The head count for human resources is a rather common request found in Power BI related forums and the usual suggestion is to implement the Events in progress DAX Pattern from SQLBI. I built a sample model to experiment with this pattern.
The Employee table contains the hire date and the leave date. The leave date is blank if still employed. The request is to count the number of employees (heads) during the selected period of time.
The direct solution
The direct approach to implement the head count measure is to check if the selected period of time intersects the interval between the hire and leave dates. This can be easily implemented with DAX, as shown in the first section of the pattern, but performance is not very good, because the intersection is performed entirely with DAX code and no physical relationship is used.
The snapshot table approach
This approach consists in the creation of a snapshot table, by expanding the interval between the hire and the leave date, creating one row per each day, and then by creating a physical relationship with the Date table on the Date column. Then to create a measure simply by computing the distinct count of the employee IDs.
To my surprise, the performance with this measure in the sample model is worse than the previous one. The reason is that in this scenario the DISTINCTCOUNT needs to iterate on a very large number of rows to count the distinct IDs.

What this task involves –
Use the text on the head count measure in Power BI to answer these questions.
(a) Which two dates does the Employee table contain?
(b) On which column is the physical relationship between the snapshot table and the Date table created?
(c) What does the DISTINCTCOUNT need to iterate on to count the distinct IDs?

Provided data –
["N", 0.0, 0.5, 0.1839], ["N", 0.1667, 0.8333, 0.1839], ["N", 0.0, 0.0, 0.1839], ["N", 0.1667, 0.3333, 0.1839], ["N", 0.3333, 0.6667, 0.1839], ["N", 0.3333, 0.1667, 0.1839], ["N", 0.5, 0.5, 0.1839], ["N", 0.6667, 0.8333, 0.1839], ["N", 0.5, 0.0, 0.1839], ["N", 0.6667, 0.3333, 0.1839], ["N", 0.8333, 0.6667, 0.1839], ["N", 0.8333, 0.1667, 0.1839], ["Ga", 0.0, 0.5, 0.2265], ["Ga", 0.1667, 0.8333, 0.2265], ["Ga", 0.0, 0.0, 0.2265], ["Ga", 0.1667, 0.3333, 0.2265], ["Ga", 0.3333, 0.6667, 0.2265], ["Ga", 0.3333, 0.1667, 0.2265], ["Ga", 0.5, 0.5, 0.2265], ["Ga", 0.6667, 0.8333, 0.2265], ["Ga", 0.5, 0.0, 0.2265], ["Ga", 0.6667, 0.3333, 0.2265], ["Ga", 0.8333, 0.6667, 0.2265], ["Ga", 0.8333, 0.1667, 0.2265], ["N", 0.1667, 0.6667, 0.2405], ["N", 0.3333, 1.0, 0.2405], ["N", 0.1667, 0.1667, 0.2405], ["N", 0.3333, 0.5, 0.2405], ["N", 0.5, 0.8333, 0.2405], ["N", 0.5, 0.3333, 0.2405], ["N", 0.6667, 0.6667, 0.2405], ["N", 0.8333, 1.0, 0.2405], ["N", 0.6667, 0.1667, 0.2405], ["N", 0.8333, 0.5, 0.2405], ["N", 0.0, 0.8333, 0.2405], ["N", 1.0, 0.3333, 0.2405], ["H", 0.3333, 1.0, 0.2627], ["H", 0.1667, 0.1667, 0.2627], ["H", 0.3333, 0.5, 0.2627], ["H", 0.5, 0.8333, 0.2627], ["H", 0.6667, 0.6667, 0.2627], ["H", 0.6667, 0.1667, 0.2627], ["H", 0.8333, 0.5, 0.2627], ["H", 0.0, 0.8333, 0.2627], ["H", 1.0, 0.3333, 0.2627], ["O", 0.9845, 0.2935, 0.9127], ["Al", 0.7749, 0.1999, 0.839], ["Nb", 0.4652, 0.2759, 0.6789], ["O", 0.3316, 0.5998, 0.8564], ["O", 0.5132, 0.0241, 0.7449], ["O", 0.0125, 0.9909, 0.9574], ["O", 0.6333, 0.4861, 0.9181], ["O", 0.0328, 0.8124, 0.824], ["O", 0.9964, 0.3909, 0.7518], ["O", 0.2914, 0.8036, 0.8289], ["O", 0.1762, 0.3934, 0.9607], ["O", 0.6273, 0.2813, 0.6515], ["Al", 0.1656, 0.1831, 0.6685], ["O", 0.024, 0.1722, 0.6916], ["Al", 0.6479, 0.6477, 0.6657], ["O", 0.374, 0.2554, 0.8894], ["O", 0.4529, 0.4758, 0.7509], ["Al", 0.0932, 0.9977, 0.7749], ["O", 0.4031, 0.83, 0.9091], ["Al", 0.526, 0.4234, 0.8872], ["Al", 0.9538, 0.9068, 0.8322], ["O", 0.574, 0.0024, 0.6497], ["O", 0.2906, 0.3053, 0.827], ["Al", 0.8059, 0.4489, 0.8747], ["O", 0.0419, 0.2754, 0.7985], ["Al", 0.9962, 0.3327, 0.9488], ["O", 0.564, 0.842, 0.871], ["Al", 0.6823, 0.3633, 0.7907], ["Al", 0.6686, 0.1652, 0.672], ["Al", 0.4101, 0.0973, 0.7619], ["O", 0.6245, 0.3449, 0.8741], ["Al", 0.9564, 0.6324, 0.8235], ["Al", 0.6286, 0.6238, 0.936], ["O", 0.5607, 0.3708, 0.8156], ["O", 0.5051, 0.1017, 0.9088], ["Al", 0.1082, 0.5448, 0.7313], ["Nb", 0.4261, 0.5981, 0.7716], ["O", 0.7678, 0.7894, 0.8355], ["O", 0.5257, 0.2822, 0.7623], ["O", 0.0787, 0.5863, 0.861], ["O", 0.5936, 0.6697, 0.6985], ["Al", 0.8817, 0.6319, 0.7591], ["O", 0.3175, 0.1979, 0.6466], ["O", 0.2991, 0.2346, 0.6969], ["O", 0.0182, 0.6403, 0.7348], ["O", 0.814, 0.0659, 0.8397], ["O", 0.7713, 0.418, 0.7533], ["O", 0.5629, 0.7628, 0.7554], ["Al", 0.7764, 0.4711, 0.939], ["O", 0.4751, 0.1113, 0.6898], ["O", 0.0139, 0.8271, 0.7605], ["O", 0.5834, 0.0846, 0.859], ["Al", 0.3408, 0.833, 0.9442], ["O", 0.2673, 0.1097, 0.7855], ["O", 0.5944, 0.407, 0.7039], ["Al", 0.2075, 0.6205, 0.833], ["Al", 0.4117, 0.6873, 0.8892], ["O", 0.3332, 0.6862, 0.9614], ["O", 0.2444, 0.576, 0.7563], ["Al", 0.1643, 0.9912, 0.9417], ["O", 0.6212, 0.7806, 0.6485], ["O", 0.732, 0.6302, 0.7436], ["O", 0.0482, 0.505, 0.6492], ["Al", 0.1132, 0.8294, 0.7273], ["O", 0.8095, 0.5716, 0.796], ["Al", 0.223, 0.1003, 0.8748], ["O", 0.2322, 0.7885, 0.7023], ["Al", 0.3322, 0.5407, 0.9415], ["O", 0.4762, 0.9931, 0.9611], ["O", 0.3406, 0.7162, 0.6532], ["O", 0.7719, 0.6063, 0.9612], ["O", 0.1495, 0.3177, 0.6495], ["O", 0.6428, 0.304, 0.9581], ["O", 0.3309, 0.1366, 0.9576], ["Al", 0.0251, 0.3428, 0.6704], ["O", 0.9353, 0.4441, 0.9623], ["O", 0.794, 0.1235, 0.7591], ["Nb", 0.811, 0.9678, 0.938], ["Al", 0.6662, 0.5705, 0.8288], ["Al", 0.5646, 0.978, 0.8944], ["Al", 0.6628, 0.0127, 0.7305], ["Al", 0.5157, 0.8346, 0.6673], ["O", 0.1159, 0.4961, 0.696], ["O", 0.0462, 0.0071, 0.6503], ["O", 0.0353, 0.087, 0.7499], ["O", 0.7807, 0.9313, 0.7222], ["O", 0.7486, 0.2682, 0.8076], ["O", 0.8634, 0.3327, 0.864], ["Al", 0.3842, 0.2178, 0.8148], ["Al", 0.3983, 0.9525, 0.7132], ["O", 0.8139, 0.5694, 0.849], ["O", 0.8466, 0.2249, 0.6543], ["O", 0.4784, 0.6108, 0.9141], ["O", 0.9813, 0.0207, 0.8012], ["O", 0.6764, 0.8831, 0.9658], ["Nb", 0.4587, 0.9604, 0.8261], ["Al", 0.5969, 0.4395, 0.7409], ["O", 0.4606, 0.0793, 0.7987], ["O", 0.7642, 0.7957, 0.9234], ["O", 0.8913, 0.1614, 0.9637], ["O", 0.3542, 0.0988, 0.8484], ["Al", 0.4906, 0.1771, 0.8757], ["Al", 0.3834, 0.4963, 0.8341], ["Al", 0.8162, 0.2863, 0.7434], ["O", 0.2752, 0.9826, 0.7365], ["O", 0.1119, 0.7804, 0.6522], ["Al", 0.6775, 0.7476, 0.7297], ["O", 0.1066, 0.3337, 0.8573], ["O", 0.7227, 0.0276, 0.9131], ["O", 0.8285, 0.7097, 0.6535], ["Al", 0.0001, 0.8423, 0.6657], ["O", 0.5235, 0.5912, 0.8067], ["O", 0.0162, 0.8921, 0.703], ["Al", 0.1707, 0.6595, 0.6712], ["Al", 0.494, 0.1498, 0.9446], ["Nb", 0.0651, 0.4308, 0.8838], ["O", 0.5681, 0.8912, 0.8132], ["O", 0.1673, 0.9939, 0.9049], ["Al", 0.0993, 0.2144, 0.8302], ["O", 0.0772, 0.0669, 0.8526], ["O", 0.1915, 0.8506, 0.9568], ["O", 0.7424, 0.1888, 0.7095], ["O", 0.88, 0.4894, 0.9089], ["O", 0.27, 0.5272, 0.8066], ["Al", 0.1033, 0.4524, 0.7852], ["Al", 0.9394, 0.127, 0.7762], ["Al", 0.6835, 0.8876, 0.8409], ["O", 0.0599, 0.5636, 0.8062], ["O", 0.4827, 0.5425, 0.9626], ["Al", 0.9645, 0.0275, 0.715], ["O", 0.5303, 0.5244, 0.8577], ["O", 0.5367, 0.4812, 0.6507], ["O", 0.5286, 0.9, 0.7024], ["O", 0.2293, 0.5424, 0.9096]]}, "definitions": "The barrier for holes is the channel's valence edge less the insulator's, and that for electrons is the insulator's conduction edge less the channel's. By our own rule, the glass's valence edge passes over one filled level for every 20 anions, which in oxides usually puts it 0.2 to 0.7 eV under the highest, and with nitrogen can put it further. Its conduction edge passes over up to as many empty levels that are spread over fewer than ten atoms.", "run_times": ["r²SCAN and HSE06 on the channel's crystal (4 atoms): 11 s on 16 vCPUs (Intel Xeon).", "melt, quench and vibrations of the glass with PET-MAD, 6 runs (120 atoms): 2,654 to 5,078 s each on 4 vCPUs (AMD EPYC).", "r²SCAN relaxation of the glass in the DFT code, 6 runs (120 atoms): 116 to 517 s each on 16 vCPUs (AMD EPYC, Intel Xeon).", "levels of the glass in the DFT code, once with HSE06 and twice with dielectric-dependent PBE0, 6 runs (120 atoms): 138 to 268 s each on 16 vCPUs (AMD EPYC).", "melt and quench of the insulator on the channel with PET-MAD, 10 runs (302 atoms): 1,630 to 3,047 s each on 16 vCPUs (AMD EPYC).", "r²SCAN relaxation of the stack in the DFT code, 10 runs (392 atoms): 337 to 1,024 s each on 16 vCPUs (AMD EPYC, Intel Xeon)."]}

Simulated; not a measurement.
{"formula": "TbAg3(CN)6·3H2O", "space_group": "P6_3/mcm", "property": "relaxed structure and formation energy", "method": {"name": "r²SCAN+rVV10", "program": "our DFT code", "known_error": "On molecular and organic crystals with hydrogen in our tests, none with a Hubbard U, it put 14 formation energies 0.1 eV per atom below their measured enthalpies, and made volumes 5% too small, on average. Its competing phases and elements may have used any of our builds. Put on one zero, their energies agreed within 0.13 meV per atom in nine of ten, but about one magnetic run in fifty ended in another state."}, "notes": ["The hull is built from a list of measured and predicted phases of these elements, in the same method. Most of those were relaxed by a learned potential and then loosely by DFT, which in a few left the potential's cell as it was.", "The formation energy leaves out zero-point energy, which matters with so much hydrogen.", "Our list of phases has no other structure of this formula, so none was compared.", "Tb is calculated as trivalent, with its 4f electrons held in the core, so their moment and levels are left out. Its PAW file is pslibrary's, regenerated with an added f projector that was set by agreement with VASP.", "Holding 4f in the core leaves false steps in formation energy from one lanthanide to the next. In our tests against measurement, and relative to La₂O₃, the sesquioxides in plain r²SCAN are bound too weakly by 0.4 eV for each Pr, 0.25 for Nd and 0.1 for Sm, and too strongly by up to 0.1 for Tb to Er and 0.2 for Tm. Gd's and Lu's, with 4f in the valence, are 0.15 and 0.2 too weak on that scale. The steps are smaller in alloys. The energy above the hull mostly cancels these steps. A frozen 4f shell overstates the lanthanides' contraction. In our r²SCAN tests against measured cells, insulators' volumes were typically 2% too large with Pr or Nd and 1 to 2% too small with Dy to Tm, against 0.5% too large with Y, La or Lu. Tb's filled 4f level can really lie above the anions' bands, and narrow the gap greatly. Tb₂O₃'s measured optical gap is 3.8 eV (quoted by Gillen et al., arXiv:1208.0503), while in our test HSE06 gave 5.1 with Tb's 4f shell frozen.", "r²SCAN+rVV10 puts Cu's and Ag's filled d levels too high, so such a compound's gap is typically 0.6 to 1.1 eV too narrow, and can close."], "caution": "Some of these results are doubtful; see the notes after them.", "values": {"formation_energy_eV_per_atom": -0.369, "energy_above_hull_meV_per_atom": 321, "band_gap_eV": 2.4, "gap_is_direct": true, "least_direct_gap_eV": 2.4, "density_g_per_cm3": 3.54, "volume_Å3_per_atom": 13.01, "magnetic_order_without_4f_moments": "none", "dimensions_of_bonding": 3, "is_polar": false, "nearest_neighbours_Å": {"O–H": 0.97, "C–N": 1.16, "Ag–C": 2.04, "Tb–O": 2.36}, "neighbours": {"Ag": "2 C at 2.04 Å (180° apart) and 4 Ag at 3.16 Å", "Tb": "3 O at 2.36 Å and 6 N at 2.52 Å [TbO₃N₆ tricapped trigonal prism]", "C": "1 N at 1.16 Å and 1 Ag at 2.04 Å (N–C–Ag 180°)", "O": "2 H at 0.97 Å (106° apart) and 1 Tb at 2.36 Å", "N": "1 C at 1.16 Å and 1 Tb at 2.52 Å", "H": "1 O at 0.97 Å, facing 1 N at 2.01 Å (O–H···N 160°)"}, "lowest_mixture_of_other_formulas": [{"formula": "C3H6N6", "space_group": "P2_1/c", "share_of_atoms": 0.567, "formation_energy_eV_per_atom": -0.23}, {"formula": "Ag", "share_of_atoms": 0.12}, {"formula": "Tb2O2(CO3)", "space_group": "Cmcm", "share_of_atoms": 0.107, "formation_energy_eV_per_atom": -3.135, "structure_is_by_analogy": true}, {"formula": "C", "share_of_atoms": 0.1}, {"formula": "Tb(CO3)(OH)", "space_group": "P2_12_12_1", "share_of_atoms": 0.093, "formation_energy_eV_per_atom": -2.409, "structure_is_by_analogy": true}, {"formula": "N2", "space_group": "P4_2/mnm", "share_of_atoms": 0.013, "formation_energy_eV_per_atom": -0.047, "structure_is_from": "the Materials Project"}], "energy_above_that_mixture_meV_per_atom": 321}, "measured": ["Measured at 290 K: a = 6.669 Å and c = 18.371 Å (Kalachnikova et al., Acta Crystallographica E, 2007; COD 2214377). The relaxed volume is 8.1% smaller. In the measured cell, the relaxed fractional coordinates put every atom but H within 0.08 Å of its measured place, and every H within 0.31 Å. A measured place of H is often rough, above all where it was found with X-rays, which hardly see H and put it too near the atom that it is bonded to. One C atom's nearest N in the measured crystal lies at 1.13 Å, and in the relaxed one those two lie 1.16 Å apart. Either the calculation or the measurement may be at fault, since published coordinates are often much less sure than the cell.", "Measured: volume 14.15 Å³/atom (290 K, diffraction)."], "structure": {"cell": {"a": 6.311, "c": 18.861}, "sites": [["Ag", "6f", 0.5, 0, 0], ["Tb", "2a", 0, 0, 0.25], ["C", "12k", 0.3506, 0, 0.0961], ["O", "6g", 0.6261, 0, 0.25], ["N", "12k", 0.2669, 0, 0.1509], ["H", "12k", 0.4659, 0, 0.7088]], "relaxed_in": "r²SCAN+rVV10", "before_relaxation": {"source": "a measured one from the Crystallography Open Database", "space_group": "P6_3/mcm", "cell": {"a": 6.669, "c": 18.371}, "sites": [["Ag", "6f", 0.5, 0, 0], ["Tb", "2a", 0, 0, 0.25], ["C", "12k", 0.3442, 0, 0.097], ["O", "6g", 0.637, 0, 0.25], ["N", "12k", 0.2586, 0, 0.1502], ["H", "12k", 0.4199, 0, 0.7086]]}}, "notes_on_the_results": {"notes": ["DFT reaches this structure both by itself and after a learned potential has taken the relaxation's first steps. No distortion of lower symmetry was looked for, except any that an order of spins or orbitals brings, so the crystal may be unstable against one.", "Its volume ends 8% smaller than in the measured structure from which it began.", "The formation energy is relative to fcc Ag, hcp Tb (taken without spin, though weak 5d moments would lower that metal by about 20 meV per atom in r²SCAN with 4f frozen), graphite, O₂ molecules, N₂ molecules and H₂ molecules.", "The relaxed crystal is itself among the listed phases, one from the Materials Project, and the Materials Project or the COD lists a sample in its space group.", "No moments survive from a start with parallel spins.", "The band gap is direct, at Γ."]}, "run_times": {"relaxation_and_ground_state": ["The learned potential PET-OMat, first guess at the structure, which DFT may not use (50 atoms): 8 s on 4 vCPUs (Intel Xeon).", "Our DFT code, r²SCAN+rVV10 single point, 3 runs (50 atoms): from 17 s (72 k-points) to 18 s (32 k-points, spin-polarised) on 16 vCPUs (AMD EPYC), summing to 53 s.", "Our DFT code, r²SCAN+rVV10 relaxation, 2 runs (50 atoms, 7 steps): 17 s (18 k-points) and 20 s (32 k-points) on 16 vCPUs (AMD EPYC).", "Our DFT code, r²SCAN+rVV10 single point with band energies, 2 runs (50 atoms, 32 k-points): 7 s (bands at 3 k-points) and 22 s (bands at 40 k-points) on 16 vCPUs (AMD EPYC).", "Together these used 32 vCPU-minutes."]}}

The answer –
(a) The hire date and the leave date.
(b) The Date column.
(c) A very large number of rows.